Trump’s first month back in office ended with a courtroom reminder that you cannot just wing the power of the purse, and with tariff talk that threatened a fresh self-inflicted price shock before the weekend was even over.

The day’s clearest Trump-world screwups were administrative and expensive: a second federal judge again blocked the White House’s attempted funding freeze, and Trump simultaneously announced he would slap new tariffs on Canada, Mexico, and China starting the next day. One move was a legal humiliation; the other was a deliberate economic own-goal with immediate consumer fallout. Together, they showed an administration already discovering that big, vague power plays tend to collide with real-world rules, courts, and prices.

Closing take

The common thread here is simple: Trump keeps trying to govern like consequences are for other people, and the institutions around him keep answering with stop signs. On January 31, that meant judges on the one hand and import taxes on the other. It was not a subtle day.

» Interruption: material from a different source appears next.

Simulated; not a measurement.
{"formula": "CoNiB", "space_group": "Fmmm", "property": "altermagnetism and spin splitting", "method": {"name": "r²SCAN", "program": "dft", "known_error": "Its classing of a given order agreed with a second analysis for all 137 antiferromagnets in our tests, so it is as sure as the calculated order and structure."}, "notes": ["The remaining notes are on the crystal's structure and ground state.", "r²SCAN puts the magnetic metals Cr, Fe and Co too low in energy beside many of their compounds, so one that has been made can seem unstable, most of all where that element is among its competing phases.", "r²SCAN can give a metal moments that are too large, or that the real one lacks, and can choose the wrong order."], "values": {"is_altermagnet": false, "largest_spin_moment_within_a_sphere_μB": 1.48}, "structure": {"cell": {"a": 4.196, "b": 7.092, "c": 6.925}, "sites": [["Co", "8i", 0, 0, 0.169], ["Ni", "8h", 0, 0.3329, 0], ["B", "8f", 0.25, 0.25, 0.25]], "relaxed_in": "r²SCAN", "starting_structure": "a calculated one, made by putting other elements into a structure from the Materials Project or the Crystallography Open Database and relaxing it with the learned potential PET-OMat"}, "ground_state": {"method": "r²SCAN", "program": "dft", "energy_above_hull_meV_per_atom": 20, "magnetic_order": "antiferromagnetic"}, "notes_on_the_results": {"notes": ["In the calculated order, spins are parallel out to 2.38 Å, and opposed in all of the Co–Co pairs at 3.72 Å and in none at 4.05 Å. The real crystal's pattern can be another.", "It isn't an altermagnet, since a translation takes one spin's atoms to the other's, which makes the two spins' bands the same at every k-point. None of the orders that were searched is one."]}}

Ranked by how bad the fuckup was

5 stars means maximum fallout. 1 star means a smaller self-own.

Story

Judge Blocks Trump’s Funding Freeze Again, Exposing a Week of Chaos

★★★★☆Fuckup rating 4/5 Serious fuckup

A second federal judge on January 31 blocked the Trump administration’s attempt to freeze federal grants and loans, deepening the legal and political mess around a memo that had already thrown agencies, states, and nonprofits into confusion. The ruling underscored how quickly the White House’s broad spending halt ran into the constitutional wall of Congress’s power of the purse.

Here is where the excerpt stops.